Automatic Training Data Cleaning for Text Classification

  • Authors:
  • Hassan H. Malik;Vikas S. Bhardwaj

  • Affiliations:
  • -;-

  • Venue:
  • ICDMW '11 Proceedings of the 2011 IEEE 11th International Conference on Data Mining Workshops
  • Year:
  • 2011

Quantified Score

Hi-index 0.00

Visualization

Abstract

Supervised text classification algorithms rely on the availability of large quantities of quality training data to achieve their optimal performance. However, not all training data is created equal and the quality of class-labels assigned by human experts may vary greatly with their levels of experience, domain knowledge, and the time available to label each document. In our experiments, focused label validation and correction by expert journalists improved the Micro and Macro-F1 scores achieved by Linear SVMs by as much as 14.5% and 30% respectively, on a corpus of professionally labeled news stories.
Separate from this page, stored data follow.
Estimates, from a fitted model

Columns: ML-estimated band gap energy [electron-volts]; ML-estimated average atomic volume [Å³]; ML-estimated melting point [K]
YO0.665S0.035H1.6: 2.80 11.5 1535
Cs0.1K1.9ZrSe3: 1.82 31 1215
CdCs2S2 (Ibam, No. 72): 3.51 34 1077
Bi2S1.54Se1.46 (R-3m, No. 166): 0.46 27 1000
Li6S9Sb4 (P1, No. 1): 1.72 21 861
Cs2AgBi0.82Sb0.18Br6: 2.14 36 817
Sr2.9Ca0.1CrN3H0.22: 0.80 18.3 1486
CuO6P2Y: 3.18 13.2 1311
Na0.02Rb0.98VCu2S4: 1.45 23 1128
Mn0.47Mg0.53TiO3: 2.39 10.5 1768
AgBaO3Y: 3.41 17.4 1750
MgMnO6Sc2: 2.50 10.2 1995
Cu2O10PtSr3Y2: 1.95 13.3 1839
Ge0.85Sn0.15: 0.40 24 848
AsK3Se4: 2.10 31 841
SbI2.7Cl0.3: 2.17 41 474
Mn0.49Zn0.51SiN2: 3.79 10.8 1821
Tm(CuS)3: 1.62 17.5 1421
Cs3Sb1.06Bi0.94Br9 (P-3m1, No. 164): 2.40 39 917
GaMoN3: 2.11 12.9 1396
OSbTlZn (P4/nmm, No. 129): 0.48 21 957
InAg(TeO4)2: 2.54 13.1 1220
Zn2CuAs1.6P0.4O8: 3.05 12.1 1287
BiS6Y3: 1.60 23 1647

A fitted model's guesses for materials that may not exist:

1. Al0.5Zn0.5O0.76N0.33/Si: ML-r²SCAN with hybrid band edges (remark: a learned potential made the glass; this method failed a lab check) conduction band lineup (Al0.5Zn0.5O0.76N0.33 measured from Si) 0.17 eV
2. Hf2Dy2O7/GaAs: ML-r²SCAN with hybrid band edges (remark: a learned potential made the glass; this method failed a lab check; 4f levels left out) conduction band lineup (Hf2Dy2O7 measured from GaAs) 2.04 eV
3. MgO/SiGe: ML-r²SCAN with hybrid band edges (remark: a learned potential made the glass; this method failed a lab check) conduction band lineup (MgO measured from SiGe) 1.77 eV
4. amorphous Hf0.8Y0.2O1.9 on GaN: ML-r²SCAN with hybrid band edges (remark: a learned potential made the glass; this method failed a lab check) conduction band lineup (Hf0.8Y0.2O1.9 measured from GaN) 1.81 eV
5. LaScO3/single-layer MoSe2: ML-r²SCAN with hybrid band edges (remark: a learned potential made the glass; this method failed a lab check) conduction band lineup (LaScO3 measured from MoSe2) 3.20 eV
6. Ti0.7Sc0.3O1.13N0.48/SiGe: ML-r²SCAN with hybrid band edges (remark: a learned potential made the glass; this method failed a lab check) conduction band lineup (Ti0.7Sc0.3O1.13N0.48 measured from SiGe) 0.37 eV
7. Hf0.6La0.4O1.54N0.17/Si: ML-r²SCAN with hybrid band edges (remark: a learned potential made the glass; this method failed a lab check) conduction band lineup (Hf0.6La0.4O1.54N0.17 measured from Si) 1.59 eV
8. Al0.9B0.1O1.5/GaN: ML-r²SCAN with hybrid band edges (remark: a learned potential made the glass; this method failed a lab check) conduction band lineup (Al0.9B0.1O1.5 measured from GaN) 2.82 eV
9. Al0.8Lu0.2O0.33N0.78/GaN: ML-r²SCAN with hybrid band edges (remark: a learned potential made the glass; this method failed a lab check) conduction band lineup (Al0.8Lu0.2O0.33N0.78 measured from GaN) 1.15 eV
10. YO1.29N0.14/GaAs: ML-r²SCAN with hybrid band edges (remark: a learned potential made the glass; this method failed a lab check) conduction band lineup (Y1O1.29N0.14 measured from GaAs) 1.55 eV
11. Nb0.8Si0.2O1.6/GaN: ML-r²SCAN with hybrid band edges (remark: a learned potential made the glass; this method failed a lab check) conduction band lineup (Nb0.8Si0.2O1.6 measured from GaN) 0.84 eV
12. Hf0.9Sc0.1O1.95/4H-SiC: ML-r²SCAN with hybrid band edges (remark: a learned potential made the glass; this method failed a lab check) conduction band lineup (Hf0.9Sc0.1O1.95 measured from 4H-SiC) 0.86 eV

Manual label correction is an expensive and time consuming process and the classification quality may not linearly improve with the amount of time spent, making it increasingly more expensive to achieve higher classification quality targets. We propose ATDC, a novel evidence-based training data cleaning method that uses training examples with high-quality class labels to automatically validate and correct labels of noisy training data. A subset of these instances are then selected to augment the original training set. On a large noisy dataset with about two million news stories, our method improved the baseline Micro-F1 and Macro-F1 scores by 9% and 13% respectively, without requiring any further human intervention.